Please copy each line of the records below that includes the word "structures".
-=-=-=-=-
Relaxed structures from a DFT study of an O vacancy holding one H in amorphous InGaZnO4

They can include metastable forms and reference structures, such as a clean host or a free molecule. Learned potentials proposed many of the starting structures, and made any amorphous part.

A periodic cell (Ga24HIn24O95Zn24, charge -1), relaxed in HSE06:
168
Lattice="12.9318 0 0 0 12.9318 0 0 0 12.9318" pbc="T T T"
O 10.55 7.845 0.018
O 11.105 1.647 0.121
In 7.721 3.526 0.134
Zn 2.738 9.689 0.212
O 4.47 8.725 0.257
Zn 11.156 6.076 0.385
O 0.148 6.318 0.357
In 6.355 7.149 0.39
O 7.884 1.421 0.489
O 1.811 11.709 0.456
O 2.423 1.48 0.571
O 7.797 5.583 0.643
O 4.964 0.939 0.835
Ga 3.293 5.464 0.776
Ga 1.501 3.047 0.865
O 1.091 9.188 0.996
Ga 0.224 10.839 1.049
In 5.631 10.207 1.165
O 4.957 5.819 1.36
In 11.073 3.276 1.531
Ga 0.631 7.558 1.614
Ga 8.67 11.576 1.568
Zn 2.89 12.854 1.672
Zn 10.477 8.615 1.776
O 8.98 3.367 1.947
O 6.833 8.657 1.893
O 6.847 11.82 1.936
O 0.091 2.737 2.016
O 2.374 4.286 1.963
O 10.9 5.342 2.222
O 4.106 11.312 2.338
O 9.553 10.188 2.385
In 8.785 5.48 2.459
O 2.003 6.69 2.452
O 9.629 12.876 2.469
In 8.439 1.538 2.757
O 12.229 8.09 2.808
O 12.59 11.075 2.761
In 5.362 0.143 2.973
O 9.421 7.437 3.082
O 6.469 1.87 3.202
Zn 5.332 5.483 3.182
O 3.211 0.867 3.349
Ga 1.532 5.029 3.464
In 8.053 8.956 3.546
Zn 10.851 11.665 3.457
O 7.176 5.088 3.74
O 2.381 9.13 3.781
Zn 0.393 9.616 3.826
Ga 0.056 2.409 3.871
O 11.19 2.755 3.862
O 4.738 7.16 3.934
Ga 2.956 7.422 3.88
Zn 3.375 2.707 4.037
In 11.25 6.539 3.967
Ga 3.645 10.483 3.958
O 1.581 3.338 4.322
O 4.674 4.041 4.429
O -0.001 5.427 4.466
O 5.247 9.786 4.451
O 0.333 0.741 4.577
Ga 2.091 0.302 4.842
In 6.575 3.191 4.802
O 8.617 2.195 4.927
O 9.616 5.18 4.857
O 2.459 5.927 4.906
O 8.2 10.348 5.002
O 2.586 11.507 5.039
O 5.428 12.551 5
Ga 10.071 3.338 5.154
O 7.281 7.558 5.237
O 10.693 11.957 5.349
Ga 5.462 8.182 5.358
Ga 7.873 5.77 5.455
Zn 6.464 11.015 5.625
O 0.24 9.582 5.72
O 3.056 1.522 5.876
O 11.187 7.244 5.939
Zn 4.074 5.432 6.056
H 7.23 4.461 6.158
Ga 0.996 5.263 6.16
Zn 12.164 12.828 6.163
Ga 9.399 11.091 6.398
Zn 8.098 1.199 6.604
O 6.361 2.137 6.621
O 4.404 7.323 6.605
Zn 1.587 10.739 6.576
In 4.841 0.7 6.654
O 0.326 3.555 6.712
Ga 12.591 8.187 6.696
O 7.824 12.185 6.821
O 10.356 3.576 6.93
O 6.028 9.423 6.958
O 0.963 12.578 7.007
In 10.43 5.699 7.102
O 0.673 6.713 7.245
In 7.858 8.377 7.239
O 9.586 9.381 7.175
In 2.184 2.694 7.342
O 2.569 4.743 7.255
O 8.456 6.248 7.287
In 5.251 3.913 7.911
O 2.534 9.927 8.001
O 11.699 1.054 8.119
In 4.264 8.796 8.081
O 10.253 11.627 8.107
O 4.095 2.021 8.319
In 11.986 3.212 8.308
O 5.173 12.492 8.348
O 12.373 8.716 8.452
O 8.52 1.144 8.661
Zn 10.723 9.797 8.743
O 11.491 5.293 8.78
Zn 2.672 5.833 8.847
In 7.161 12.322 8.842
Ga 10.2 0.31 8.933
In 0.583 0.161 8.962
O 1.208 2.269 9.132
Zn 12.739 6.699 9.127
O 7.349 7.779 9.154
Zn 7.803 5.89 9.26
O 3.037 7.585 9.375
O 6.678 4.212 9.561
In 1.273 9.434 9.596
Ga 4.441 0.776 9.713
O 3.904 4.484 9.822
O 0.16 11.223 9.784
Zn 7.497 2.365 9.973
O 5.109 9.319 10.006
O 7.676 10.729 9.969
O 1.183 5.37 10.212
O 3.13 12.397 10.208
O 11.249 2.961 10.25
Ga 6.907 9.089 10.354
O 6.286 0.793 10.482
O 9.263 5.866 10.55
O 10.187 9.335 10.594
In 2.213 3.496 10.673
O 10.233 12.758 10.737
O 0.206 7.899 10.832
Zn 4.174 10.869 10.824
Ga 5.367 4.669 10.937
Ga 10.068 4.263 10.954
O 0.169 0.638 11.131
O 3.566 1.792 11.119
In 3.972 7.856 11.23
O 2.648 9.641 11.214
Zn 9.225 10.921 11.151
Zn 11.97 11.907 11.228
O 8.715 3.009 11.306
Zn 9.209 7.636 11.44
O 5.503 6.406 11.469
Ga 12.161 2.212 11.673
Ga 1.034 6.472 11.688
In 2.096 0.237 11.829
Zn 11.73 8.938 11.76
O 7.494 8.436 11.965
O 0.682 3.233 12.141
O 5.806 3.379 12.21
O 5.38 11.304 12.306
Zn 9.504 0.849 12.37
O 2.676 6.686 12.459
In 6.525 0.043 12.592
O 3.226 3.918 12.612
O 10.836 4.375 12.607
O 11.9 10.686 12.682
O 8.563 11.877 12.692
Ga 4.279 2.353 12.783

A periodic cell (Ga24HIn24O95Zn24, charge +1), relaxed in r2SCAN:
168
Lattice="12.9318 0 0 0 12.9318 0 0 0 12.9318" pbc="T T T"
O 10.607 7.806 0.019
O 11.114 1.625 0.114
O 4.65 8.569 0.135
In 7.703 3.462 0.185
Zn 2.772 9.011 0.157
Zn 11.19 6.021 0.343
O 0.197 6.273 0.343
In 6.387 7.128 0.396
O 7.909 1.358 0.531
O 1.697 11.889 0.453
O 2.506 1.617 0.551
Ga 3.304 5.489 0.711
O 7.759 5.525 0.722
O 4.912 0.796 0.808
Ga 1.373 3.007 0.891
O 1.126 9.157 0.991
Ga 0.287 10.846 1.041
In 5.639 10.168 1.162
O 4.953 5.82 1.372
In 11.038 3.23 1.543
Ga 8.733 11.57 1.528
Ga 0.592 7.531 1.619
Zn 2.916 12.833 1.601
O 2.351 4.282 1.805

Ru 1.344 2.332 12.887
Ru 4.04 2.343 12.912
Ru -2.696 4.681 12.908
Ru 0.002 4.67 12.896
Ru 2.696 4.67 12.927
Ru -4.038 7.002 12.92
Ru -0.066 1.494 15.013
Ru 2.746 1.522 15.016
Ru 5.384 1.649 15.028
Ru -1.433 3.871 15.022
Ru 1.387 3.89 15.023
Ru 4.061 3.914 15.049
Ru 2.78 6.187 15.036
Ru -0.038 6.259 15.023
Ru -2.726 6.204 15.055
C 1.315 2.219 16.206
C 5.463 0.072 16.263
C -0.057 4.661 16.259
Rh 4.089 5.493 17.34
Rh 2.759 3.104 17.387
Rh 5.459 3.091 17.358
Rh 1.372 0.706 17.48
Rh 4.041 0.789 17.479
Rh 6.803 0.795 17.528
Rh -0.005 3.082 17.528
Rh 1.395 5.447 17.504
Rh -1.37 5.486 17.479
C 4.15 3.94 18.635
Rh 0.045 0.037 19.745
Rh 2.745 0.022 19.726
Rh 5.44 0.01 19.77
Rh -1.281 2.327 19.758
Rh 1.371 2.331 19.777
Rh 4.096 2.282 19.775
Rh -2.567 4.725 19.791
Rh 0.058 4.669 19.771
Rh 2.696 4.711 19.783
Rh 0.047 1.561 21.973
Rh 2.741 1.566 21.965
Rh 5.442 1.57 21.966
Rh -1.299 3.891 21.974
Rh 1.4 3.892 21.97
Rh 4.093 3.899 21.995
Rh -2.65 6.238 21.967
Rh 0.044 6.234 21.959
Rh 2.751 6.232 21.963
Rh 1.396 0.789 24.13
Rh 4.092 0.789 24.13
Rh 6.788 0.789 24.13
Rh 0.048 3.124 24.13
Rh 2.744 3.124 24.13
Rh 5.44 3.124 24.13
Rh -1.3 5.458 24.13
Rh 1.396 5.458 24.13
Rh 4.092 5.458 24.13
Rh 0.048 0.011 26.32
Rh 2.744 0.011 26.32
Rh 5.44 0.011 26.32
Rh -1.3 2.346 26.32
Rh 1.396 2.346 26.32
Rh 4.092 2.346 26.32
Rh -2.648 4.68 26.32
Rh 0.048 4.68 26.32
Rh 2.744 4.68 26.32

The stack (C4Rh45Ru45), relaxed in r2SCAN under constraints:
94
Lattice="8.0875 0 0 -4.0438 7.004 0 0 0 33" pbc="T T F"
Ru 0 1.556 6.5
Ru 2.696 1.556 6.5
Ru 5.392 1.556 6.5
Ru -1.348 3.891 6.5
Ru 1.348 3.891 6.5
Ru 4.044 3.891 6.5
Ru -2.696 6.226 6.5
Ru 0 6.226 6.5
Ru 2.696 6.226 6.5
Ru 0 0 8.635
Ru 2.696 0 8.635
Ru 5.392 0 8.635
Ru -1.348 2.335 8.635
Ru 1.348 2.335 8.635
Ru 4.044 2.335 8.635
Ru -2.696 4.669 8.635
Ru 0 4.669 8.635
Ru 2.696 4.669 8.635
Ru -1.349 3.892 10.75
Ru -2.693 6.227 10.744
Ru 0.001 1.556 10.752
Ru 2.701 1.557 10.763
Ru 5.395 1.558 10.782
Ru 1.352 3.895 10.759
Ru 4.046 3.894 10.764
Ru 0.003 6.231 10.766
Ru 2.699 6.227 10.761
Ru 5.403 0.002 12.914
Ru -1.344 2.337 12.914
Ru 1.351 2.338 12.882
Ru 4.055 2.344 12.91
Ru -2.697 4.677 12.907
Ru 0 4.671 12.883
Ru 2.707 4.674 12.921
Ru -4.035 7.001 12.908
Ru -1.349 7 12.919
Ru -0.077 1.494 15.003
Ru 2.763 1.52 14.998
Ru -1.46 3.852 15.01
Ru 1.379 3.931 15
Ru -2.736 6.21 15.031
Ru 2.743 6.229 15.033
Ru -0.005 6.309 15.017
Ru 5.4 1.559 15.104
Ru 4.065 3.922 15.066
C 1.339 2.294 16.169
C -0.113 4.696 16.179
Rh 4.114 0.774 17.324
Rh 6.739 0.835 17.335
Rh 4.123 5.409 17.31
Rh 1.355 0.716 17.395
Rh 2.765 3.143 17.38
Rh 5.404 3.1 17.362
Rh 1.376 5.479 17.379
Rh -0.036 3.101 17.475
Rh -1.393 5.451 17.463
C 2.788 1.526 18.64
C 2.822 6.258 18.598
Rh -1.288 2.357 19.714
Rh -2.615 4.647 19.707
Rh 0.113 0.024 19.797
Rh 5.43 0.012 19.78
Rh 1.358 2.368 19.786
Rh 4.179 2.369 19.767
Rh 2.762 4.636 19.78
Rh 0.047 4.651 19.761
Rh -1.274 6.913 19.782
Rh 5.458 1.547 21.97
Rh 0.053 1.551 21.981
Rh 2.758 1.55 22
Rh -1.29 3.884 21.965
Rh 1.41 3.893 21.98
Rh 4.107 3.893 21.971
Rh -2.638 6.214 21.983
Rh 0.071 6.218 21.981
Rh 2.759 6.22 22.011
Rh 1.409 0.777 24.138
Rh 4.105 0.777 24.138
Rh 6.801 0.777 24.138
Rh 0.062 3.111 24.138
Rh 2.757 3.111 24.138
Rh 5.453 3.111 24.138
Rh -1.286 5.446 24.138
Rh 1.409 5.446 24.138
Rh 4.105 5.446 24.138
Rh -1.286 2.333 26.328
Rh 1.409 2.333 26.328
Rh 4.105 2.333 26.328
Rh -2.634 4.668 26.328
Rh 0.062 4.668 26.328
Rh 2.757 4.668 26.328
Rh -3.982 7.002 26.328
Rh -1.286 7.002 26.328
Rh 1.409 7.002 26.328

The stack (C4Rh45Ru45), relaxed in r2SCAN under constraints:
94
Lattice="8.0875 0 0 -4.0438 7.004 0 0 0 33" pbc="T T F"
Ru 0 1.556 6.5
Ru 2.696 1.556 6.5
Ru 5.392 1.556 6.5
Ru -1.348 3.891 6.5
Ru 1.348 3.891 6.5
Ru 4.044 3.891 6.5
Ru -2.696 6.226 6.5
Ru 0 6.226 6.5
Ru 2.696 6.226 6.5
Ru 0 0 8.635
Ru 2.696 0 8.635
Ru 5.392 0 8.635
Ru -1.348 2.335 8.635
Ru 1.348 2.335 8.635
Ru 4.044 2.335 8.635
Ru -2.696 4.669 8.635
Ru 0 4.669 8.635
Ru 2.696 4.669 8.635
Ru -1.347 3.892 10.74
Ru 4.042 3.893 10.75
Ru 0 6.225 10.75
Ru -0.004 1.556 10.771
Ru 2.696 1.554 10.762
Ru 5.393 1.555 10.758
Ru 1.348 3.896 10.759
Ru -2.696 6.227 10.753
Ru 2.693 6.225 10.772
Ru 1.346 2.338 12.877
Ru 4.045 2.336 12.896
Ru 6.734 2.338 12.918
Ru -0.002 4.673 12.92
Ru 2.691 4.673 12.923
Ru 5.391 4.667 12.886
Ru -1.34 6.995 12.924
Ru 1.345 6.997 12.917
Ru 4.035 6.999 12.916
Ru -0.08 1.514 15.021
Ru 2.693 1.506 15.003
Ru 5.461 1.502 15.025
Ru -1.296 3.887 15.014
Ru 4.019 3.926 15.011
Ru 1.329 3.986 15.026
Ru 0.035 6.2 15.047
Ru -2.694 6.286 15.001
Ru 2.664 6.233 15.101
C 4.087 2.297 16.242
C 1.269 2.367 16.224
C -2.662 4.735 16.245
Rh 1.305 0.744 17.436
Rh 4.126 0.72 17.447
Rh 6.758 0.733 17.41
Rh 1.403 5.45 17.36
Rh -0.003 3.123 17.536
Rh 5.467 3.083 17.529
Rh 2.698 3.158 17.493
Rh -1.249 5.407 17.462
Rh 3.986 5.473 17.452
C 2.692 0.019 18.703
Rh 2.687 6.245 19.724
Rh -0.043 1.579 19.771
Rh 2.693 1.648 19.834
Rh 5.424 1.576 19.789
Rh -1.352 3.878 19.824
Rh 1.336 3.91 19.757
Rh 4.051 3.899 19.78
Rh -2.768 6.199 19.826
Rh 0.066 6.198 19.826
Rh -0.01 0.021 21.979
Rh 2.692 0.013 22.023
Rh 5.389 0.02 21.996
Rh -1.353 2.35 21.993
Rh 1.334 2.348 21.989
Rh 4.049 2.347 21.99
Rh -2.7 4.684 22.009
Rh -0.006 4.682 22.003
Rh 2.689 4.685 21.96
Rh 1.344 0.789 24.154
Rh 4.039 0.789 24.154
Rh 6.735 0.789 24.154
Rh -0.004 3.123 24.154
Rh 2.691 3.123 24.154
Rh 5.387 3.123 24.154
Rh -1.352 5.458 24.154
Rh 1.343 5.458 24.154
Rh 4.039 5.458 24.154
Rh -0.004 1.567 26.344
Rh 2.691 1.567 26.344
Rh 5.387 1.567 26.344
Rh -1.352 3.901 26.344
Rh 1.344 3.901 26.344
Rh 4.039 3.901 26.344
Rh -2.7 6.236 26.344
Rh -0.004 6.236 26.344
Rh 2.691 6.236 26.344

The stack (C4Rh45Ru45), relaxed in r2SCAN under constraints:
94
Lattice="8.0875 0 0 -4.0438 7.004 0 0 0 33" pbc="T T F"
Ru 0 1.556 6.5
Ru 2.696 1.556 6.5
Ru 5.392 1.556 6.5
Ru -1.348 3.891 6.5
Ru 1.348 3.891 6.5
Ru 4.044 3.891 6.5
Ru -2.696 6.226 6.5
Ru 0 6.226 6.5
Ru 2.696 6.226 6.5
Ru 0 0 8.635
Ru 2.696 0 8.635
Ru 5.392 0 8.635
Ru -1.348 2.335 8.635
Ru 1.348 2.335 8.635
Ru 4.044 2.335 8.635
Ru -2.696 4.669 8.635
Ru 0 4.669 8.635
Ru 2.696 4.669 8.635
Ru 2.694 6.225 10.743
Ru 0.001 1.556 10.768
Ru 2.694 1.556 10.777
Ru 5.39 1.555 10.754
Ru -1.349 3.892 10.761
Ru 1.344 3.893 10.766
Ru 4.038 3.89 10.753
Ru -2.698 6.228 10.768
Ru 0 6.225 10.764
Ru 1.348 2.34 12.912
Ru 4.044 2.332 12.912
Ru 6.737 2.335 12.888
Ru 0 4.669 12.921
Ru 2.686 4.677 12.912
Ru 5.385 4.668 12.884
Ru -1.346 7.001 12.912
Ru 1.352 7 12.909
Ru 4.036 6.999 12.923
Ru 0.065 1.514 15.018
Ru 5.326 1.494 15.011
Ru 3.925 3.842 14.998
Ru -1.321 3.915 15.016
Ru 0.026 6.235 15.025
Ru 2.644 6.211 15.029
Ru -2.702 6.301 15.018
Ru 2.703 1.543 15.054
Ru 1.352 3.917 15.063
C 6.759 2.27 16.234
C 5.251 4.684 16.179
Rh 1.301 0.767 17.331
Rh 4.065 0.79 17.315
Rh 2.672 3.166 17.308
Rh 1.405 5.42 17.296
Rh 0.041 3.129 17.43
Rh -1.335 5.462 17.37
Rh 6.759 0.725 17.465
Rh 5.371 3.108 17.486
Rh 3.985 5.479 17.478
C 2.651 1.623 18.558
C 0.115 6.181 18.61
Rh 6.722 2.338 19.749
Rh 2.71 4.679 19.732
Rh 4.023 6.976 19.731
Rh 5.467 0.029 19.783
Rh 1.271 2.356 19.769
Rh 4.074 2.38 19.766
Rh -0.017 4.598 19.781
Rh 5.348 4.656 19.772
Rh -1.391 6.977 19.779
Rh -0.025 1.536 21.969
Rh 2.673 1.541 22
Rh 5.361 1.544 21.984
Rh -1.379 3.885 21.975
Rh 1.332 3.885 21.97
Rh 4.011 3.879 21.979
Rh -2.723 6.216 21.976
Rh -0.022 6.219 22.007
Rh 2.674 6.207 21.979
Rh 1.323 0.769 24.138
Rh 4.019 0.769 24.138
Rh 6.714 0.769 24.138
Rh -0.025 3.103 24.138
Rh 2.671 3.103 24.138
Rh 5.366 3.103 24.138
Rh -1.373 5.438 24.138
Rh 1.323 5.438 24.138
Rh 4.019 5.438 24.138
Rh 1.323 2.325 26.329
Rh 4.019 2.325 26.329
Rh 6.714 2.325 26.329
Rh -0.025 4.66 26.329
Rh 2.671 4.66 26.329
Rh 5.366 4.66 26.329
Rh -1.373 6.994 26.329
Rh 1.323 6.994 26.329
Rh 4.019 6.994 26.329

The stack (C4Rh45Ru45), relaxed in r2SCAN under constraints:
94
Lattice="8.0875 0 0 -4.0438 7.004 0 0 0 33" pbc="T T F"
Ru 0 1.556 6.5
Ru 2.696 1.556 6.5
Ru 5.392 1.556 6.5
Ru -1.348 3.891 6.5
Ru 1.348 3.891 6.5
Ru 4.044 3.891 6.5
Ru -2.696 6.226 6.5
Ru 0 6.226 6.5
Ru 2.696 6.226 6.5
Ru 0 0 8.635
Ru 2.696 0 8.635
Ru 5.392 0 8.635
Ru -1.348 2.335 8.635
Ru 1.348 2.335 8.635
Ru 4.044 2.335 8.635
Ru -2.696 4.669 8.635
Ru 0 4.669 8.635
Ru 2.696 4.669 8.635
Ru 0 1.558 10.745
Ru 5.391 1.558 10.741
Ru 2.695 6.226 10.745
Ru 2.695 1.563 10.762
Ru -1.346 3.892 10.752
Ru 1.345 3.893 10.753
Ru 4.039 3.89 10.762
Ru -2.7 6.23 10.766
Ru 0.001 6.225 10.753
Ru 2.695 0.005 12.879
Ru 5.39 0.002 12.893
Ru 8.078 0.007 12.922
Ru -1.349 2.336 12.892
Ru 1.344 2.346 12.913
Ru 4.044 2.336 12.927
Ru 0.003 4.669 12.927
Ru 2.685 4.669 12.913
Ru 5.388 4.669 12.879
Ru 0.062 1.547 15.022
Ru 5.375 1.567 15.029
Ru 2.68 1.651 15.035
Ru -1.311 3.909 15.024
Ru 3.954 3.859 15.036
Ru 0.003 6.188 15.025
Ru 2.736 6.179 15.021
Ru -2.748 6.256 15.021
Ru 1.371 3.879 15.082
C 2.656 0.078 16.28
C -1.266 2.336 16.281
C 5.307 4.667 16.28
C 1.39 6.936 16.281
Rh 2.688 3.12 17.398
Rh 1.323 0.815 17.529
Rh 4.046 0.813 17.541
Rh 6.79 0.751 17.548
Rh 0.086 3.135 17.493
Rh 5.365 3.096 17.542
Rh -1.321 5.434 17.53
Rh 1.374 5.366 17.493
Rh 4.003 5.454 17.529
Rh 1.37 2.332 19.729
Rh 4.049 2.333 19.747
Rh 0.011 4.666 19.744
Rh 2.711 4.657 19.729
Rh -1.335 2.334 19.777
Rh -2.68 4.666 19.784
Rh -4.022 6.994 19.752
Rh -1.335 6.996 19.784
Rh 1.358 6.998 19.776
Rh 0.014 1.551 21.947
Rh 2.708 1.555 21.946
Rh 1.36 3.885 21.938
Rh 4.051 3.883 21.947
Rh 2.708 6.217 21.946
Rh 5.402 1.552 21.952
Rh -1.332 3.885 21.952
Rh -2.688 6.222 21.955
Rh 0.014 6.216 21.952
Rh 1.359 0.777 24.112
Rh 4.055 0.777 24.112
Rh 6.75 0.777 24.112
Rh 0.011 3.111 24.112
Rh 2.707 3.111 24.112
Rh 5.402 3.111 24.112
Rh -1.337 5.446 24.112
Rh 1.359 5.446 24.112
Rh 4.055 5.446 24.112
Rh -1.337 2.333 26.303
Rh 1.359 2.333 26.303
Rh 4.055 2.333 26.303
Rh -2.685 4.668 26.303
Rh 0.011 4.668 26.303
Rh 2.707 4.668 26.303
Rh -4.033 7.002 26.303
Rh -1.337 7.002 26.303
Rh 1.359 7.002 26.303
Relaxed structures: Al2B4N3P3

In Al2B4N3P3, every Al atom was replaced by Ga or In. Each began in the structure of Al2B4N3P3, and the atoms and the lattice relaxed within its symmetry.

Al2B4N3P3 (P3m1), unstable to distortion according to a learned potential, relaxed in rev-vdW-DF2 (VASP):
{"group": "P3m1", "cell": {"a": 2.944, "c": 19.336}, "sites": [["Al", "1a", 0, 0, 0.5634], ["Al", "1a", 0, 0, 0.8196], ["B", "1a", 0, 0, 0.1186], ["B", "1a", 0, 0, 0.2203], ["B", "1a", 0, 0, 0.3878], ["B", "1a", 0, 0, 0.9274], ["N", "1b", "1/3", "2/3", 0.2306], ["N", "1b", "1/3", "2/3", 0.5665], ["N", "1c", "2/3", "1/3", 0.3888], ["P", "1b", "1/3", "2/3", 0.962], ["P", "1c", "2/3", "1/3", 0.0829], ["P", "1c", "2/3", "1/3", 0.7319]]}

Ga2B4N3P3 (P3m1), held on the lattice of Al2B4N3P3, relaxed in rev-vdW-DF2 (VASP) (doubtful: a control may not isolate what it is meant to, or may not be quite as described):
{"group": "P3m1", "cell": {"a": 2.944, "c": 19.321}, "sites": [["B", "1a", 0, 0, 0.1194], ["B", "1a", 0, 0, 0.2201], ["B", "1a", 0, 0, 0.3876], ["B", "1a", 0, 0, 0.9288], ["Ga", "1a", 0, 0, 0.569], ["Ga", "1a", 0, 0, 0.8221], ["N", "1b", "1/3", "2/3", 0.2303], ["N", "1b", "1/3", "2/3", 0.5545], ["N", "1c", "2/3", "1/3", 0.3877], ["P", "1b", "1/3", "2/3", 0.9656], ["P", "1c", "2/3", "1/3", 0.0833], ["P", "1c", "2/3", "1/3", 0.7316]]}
-=-=-=-=-
● RESPONSE FOR THIS EXERCISE:
Relaxed structures from a DFT study of an O vacancy holding one H in amorphous InGaZnO4
They can include metastable forms and reference structures, such as a clean host or a free molecule. Learned potentials proposed many of the starting structures, and made any amorphous part.
Relaxed structures: Al2B4N3P3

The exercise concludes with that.